Pierce County staff members brought easels, brochures and maps to a public meeting at the Bonney Lake High School commons July 18, a session that attracted about 40 residents and city officials.

The meeting was designed to explain the 198th Avenue East corridor expansion project. The work will involve 2.5 miles of roadway between 144th Street East and 104th Street East near Bonney Lake High and Mountain View Middle School.

The county and Cascadia Development Corporation will be working jointly on the design and construction of the project.

Cascadia is in the early stages of a 6,500-home development in the south Plateau region. The 198th corridor will be one of the main thoroughfares for residents living in Cascadia to access state Route 410.

Cascadia's work on the project is part of a traffic mitigation agreement between the developer and the county.

Cascadia is to be built in three phases. The first phase calls for the construction of about 1,700 homes. The developer's work on the corridor is based on when a certain number of houses are built, known as “triggers.”

At 650 homes, Cascadia would construct the missing link between 112th Street East and Rhodes Lake Road, allowing access to South Prairie Road and SR 410 from the southern region. Signal lights at Rhodes Lake Road and 120th Street East will also be installed and a northbound turn lane will be added on Rhodes Lake Road at 198th Avenue East.

At about 1,200 homes, the corridor would be widened to four or five lanes between 120th and 144th Street East. This is estimated to be constructed between 2010 to 2013.

Public Works and Utilities Director Brian Ziegler said the meeting was meant to inform the public about the project. Representatives from the county, Cascadia and the city's Public Works Department were on hand.

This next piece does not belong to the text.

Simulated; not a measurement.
{"formula": "MgAl2C2", "space_group": "P-3m1", "property": "surface energy and band edges", "of": {"face": "(0 0 0 1)", "termination": "Al, with C at 0.46 Å beneath it as cut"}, "method": {"name": "r²SCAN on a slab, with HSE06 for the band edges that are marked so", "program": "dft", "known_error": "In our tests on ten faces, ionisation energies were on average 0.4 eV off in HSE06 and 0.8 in r²SCAN, and up to 1.1 and 1.7 too low (MgO), and seven faces' affinities 0.3 and 0.4 eV off on average, and up to 0.9 and 1.2; the surface energy is untested."}, "notes": ["The cut breaks 20.3 Al–C (2.19 Å) bonds per nm², for the two new faces together.", "The slab is bare and stoichiometric. A learned potential (PET-OMat) chose its cut and starting positions, from which r²SCAN relaxed it, with its middle held. A reconstruction may have been missed.", "The remaining notes are on the crystal's structure and ground state.", "The gap in r²SCAN is typically 20 to 30% too narrow, by our tests."], "values": {"surface_energy_J_per_m2": 1.36, "ionisation_energy_eV": 3.83, "electron_affinity_eV": 1.71, "ionisation_energy_hse06_eV": 4.03, "electron_affinity_hse06_eV": 1.53, "gap_at_face_eV": 2.12, "tensile_surface_stress_averaged_over_directions_N_per_m": 3.7, "outer_atoms_move_out_from_slab_middle_A": {"Al": -0.02}}, "structure": {"cell": {"a": 3.373, "c": 5.785}, "sites": [["Mg", "1a", 0, 0, 0], ["Al", "2d", "1/3", "2/3", 0.3506], ["C", "2d", "1/3", "2/3", 0.7296]], "relaxed_in": "r²SCAN", "starting_structure": "a measured one from the Crystallography Open Database", "slab": {"atoms": 20, "thickness_A": 23.1, "surface_cell": {"a": 3.37, "b": 3.37, "gamma": 120.0}}}, "ground_state": {"method": "r²SCAN", "program": "dft", "energy_above_hull_meV_per_atom": 0, "magnetic_order": "none"}, "run_times": {"this_property": ["The learned potential PET-OMat, first guess at the structure, which DFT may not use (5 atoms): 9 s on 4 vCPUs (AMD EPYC).", "The learned potential PET-OMat, screening and relaxations of candidate slabs, 3 runs (at most 128 atoms): from 32 s (1 face) to 3.7 min (12 faces) on 16 vCPUs, summing to 5.0 min.", "r²SCAN relaxation in a fixed cell, 2 runs (25 k-points, cell with vacuum): 8 s (15 atoms, 4 steps) and 9 s (20 atoms, 2 steps) on 4 vCPUs (AMD EPYC).", "r²SCAN relaxation in a fixed cell, 4 runs (cell with vacuum): from 10 s (30 atoms, 15 k-points, 5 steps) to 21 s (70 atoms, 9 k-points, 6 steps) on 16 vCPUs (AMD EPYC), summing to 55 s.", "r²SCAN single point, 8 runs: from 5 s (5 atoms, 180 k-points) to 18 s (30 atoms, 18 k-points, cell with vacuum) on 4 vCPUs (AMD EPYC), summing to 76 s.", "r²SCAN single point, 4 runs (cell with vacuum): from 7 s (40 atoms, 18 k-points) to 18 s (70 atoms, 12 k-points) on 16 vCPUs (AMD EPYC), summing to 46 s.", "r²SCAN single point with band energies, 3 runs: from 4 s (5 atoms, 144 k-points, bands at 1 k-point) to 12 s (20 atoms, 36 k-points, bands at 19 k-points, cell with vacuum) on 4 vCPUs (AMD EPYC), summing to 22 s.", "r²SCAN single point with band energies, 2 runs (cell with vacuum): 16 s (40 atoms, 18 k-points, bands at 31 k-points) and 43 s (70 atoms, 12 k-points, bands at 29 k-points) on 16 vCPUs (AMD EPYC).", "HSE06 single point with band energies (5 atoms, 196 k-points, bands at 3 k-points): 6 s on 16 vCPUs (AMD EPYC).", "HSE06 single point, 3 runs (cell with vacuum): from 11 s (15 atoms, 16 k-points) to 4.6 min (50 atoms, 6 k-points) on 16 vCPUs (AMD EPYC), summing to 6.8 min.", "Together these used 4.0 vCPU-hours.", "These runs were for 3 cuts of its faces together."]}}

Zielger said the corridor is still in the design phase, but the project would continue to move forward with a complete SEPA study (State Environmental Policy Act) and right-of-way acquisitions.

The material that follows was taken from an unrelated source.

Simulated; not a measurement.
{"formula": "C18H4F4N4S4", "space_group": "P-1", "property": "Bader charges", "method": {"name": "r²SCAN+rVV10, with Bader's analysis of the density", "program": "our DFT code", "known_error": "In our tests on over 100 crystals, our DFT code's and VASP's mean charges of an element differed by 0.01 e in the median, and by about 0.3 e at most, in perchlorates, where our DFT code's match a calculation with all the electrons."}, "notes": ["Sites are numbered by element in the order of the structure's list, and are given only where an element's atoms differ by 0.05 e or more.", "A Bader charge is not an oxidation state: in a salt it's usually smaller, and in an alloy it also counts how the atoms share the space.", "Our own script averages the atoms' charges, and gives any maximum of the density on a bond between two like atoms of a non-metal or metalloid to those atoms."], "caution": "The crystal's structure or ground state is in some doubt; see the notes after the results.", "structure": {"cell": {"a": 4.291, "b": 6.5, "c": 14.861, "alpha": 82.45, "beta": 91.92, "gamma": 77.38}, "sites": [["C", "2i", 0.0483, 0.0135, 0.1245], ["C", "2i", 0.0619, 0.6133, 0.8581], ["C", "2i", 0.0882, 0.2217, 0.0992], ["C", "2i", 0.0853, 0.469, 0.4648], ["C", "2i", 0.1401, 0.0327, 0.8068], ["C", "2i", 0.2546, 0.6554, 0.7863], ["C", "2i", 0.2909, 0.8676, 0.76], ["C", "2i", 0.3998, 0.2434, 0.3526], ["C", "2i", 0.4307, 0.4576, 0.3254], ["H", "2i", 0.0303, 0.4538, 0.8793], ["H", "2i", 0.177, 0.1918, 0.7873], ["N", "2i", 0.4011, 0.4929, 0.7421], ["N", "2i", 0.4685, 0.9144, 0.6891], ["S", "2i", 0.179, 0.2026, 0.4471], ["S", "2i", 0.229, 0.6492, 0.3881], ["F", "2i", 0.2032, 0.8611, 0.0794], ["F", "2i", 0.2801, 0.2541, 0.0324]], "relaxed_in": "r²SCAN+rVV10", "starting_structure": "a measured one from the Crystallography Open Database"}, "values": {"mean_charges_e": {"C": 0.34, "H": 0.13, "N": -1.27, "S": 0.29, "F": -0.68}, "charges_of_unlike_sites_e": {"C1": 0.55, "C2": 0.05, "C3": 0.55, "C4": -0.3, "C5": 0.04, "C6": 0.51, "C7": 0.52, "C8": 0.56, "C9": 0.55}, "mean_basin_volumes_Å3": {"C": 8.8, "H": 5.6, "N": 15.6, "S": 23.0, "F": 15.5}}, "ground_state": {"method": "r²SCAN+rVV10", "program": "our DFT code", "energy_above_hull_meV_per_atom": 302, "magnetic_order": "none"}, "notes_on_the_results": {"notes": ["The remaining notes are on the crystal's structure and ground state.", "Its cell's a ends 11% longer than in the measured structure from which it began, which is beyond the usual error.", "In our tests on crystals of molecules, so narrow a gap in r²SCAN+rVV10 was typically 25 to 40% narrower than HSE06's, which may itself be too narrow."]}, "run_times": {"this_property": ["Our DFT code, r²SCAN+rVV10 single point with Bader charges (34 atoms, 108 k-points): 26 s on 16 vCPUs (AMD EPYC)."]}}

Many of the residents at the meeting are directly impacted by the project and a number of people were not happy with the road or the prospect of Cascadia.

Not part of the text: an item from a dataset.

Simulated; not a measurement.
{"formula": "Au3Sb", "space_group": "Cmcm", "property": "Bader charges", "method": {"name": "r²SCAN, with Bader's analysis of the density", "program": "our DFT code", "known_error": "In our tests on over 100 crystals, our DFT code's and VASP's mean charges of an element differed by 0.01 e in the median, and by about 0.3 e at most, in perchlorates, where our DFT code's match a calculation with all the electrons."}, "notes": ["A Bader charge is not an oxidation state: in a salt it's usually smaller, and in an alloy it also counts how the atoms share the space.", "Our own script averages the atoms' charges, and gives any maximum of the density on a bond between two like atoms of a non-metal or metalloid to those atoms.", "Electrons between the atoms, as in an electride, count as an atom's unless the density has a maximum there.", "The values leave out spin–orbit coupling."], "structure": {"cell": {"a": 6.927, "b": 9.891, "c": 4.629}, "sites": [["Au", "4c", 0, 0.1901, 0.25], ["Au", "8g", 0.2098, 0.9166, 0.25], ["Sb", "4c", 0, 0.6451, 0.25]], "relaxed_in": "r²SCAN", "starting_structure": "a calculated one from the Alexandria database"}, "values": {"mean_charges_e": {"Au": -0.21, "Sb": 0.62}, "mean_basin_volumes_Å3": {"Au": 19.6, "Sb": 20.4}}, "ground_state": {"method": "r²SCAN", "program": "our DFT code", "energy_above_hull_meV_per_atom": 116, "magnetic_order": "none"}, "notes_on_the_results": {"notes": ["The remaining notes are on the crystal's structure and ground state.", "Another structure of this formula, one from Alexandria in space group Pnma, lies 47 meV per atom below the crystal."]}, "run_times": {"this_property": ["Our DFT code, r²SCAN single point with Bader charges (8 atoms, 588 k-points): 58 s on 4 vCPUs (Intel Xeon)."]}}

“I just wish they had another way to get off the hill,” Lynda Paulsen said. “Right now it takes us a long time to get to the bottom of (state Route) 410. It's already at capacity.”

Scott and Angie Salo live on 198th Avenue East and said they stand to lose more than 1,000 square feet of their back yard when the road is expanded.

“It's a poor plan at best and it has been (poorly) communicated,” Scott Salo said. “Essential they are saying take it or leave it.”

Angie Salo said the couple moved to the area three years ago from Tacoma and they had no idea they would be “getting a freeway in my backyard. I'm a little discouraged with what Bonney Lake has turned into.”

Zeigler said the finished project, which includes widening to four or five lanes up to 104th Street East with curb and gutters will be part of phase two negotiations.